Born to Run
Over the past couple of weeks, I’ve been reading (and really enjoying) Bruce Springsteen’s autobiography, Born to Run.
The Boss made a name for himself in the decade before I was born, and when Born in the USA catapulted him to the upper echelons of rock ‘n’ roll fame, I was a toddler in Guatemala. Needless to say, reading this book has been an exercise in filling in the blanks.
It’s given me a newfound appreciation for some of Springsteen’s earlier work, which had never done it for me before. Now that I have a better feeling for where those songs came from – the stories, the desires, the people and places, the heartbreak – I can better appreciate the diamonds in the rough (and some of those songs are rough).
Springsteen writes with an endearing mix of whimsy and bravado as he briskly recounts bad decisions, big breaks, and countless forks in the road.
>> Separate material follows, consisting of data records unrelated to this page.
Experimental results

- LaY2 (P63/mmc): unit cell (experimental) a = 3.689 Å, c = 5.85 Å
- BH5C6O2F2 (P21/c, 293 K): unit cell (experimental) 10.56 Å³ per atom
- SnN2 (Pa-3): unit cell (experimental) a = 5.068 Å
- Li2TiGeO5 (P4/nmm, powder): unit cell (experimental) a = 6.611 Å, c = 4.437 Å
- URe2 (Cmcm): unit cell (experimental) a = 5.6 Å, b = 9.18 Å, c = 8.46 Å, 18.12 Å³ per atom
- V3Rh (Pm-3n): unit cell (experimental) a = 4.767 Å, 13.54 Å³ per atom
- TiSi2 (Cmcm, film): unit cell (experimental) a = 3.55 Å, b = 13.49 Å, c = 3.55 Å
- HfTl2PbS4 (C2/c): unit cell (experimental) a = 15.47 Å, b = 8.226 Å, c = 6.71 Å
- Cs2H16Pb3C4I8N4 (Cmce, 293 K): unit cell (experimental) a = 19.623 Å, b = 14.09 Å, c = 10.995 Å, 20.54 Å³ per atom
- Mg0.375Mn0.625GeN2 (Pna21, wurtzite-type superstructure, orthorhombic, 293 K): unit cell (experimental) a = 5.501 Å, b = 6.656 Å, c = 5.227 Å
- Ge2.14Sb1.996Te4.639Pb0.225 (P-3m1, film): unit cell (experimental) a = 4.277 Å
- YAl2Si2 (P-3m1): unit cell (experimental) a = 4.195 Å, c = 6.581 Å, 20.06 Å³ per atom
- InMoHSeO7 (C2/c, 293 K): unit cell (experimental) 13.02 Å³ per atom
- Zr5Al1.5Si1.5 (P63/mcm): unit cell (experimental) a = 8.076 Å, c = 5.664 Å
- YIn2Ni (Cmcm): unit cell (experimental) a = 4.315 Å, b = 10.42 Å, c = 7.3 Å, 20.52 Å³ per atom
- BaCd2P2 (P-3m1, powder): unit cell (experimental) c = 7.557 Å
- Cd2P3Cl (C2/c): unit cell (experimental) a = 7.988 Å, b = 8.988 Å, c = 7.555 Å
- V3S4 (C2/m): unit cell (experimental) a = 12.638 Å, b = 3.294 Å, c = 5.878 Å
- Cs3CrF7 (P4/mbm): unit cell (experimental) a = 8.39 Å, c = 6.247 Å, 19.99 Å³ per atom
- Rb2PtI6 (Fm-3m): unit cell (experimental) a = 11.217 Å, 39.20 Å³ per atom
- KCrF3 (I4/mcm): unit cell (experimental) a = 6.052 Å, c = 8.022 Å, 14.69 Å³ per atom
- C9H4F8IN2 (P-1, 153 K): unit cell (experimental) 12.54 Å³ per atom
- C4H5O2 (P-1, 213 K): unit cell (experimental) 9.46 Å³ per atom
- NdCrGe3 (P63/mmc, 295 K): unit cell (experimental) a = 6.126 Å, c = 5.691 Å, 18.50 Å³ per atom
- V6PbO11 (P63mc): unit cell (experimental) a = 5.754 Å, c = 13.267 Å, 10.57 Å³ per atom
- Ce11Ni4In9 (Cmmm, polycrystal): unit cell (experimental) b = 22.222 Å
- Li6Zr2O7 (C2/c): unit cell (experimental) b = 5.989 Å, c = 10.2 Å
- Sr6FeC2N7 (P21212, 295 K): unit cell (experimental) a = 9.938 Å, b = 14.717 Å, c = 3.856 Å, 17.62 Å³ per atom
- YSeF (Pnma): unit cell (experimental) a = 9.912 Å, b = 4.08 Å, c = 6.314 Å, 21.28 Å³ per atom
- DyCuSeO (P4/nmm): unit cell (experimental) c = 8.753 Å
- C18H10F3NO6S4 (P-1, 300 K): unit cell (experimental) a = 7.893 Å, b = 8.096 Å, c = 16.569 Å
- Sr(RhGe)2 (I4/mmm, powder): unit cell (experimental) a = 4.193 Å, c = 10.724 Å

| Compound | Energy gap (eV) |
|---|---|
| NaMnPO4 | 5.18 |
| Li6PS5Cl | 3.88 |
| BPS4 | 3.3 |
| Cu3PS3Se | 2.06 |
| RbPbPSe4 | 2.07 |
| CeFe4P12 | 0.13 |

Then, suddenly, he slows things down, pulls back the veil, and nearly brings me to tears. Like this line, as he rides off in a pickup truck, away from the only home he’s ever known: “I felt filled with the freedom of being young and leaving something, of my new detachment from a place I loved and hated and where I'd found so much comfort and pain.”
The Boss feels things deeply, and if you make this book part of your summer reading plans, you’ll feel things deeply too.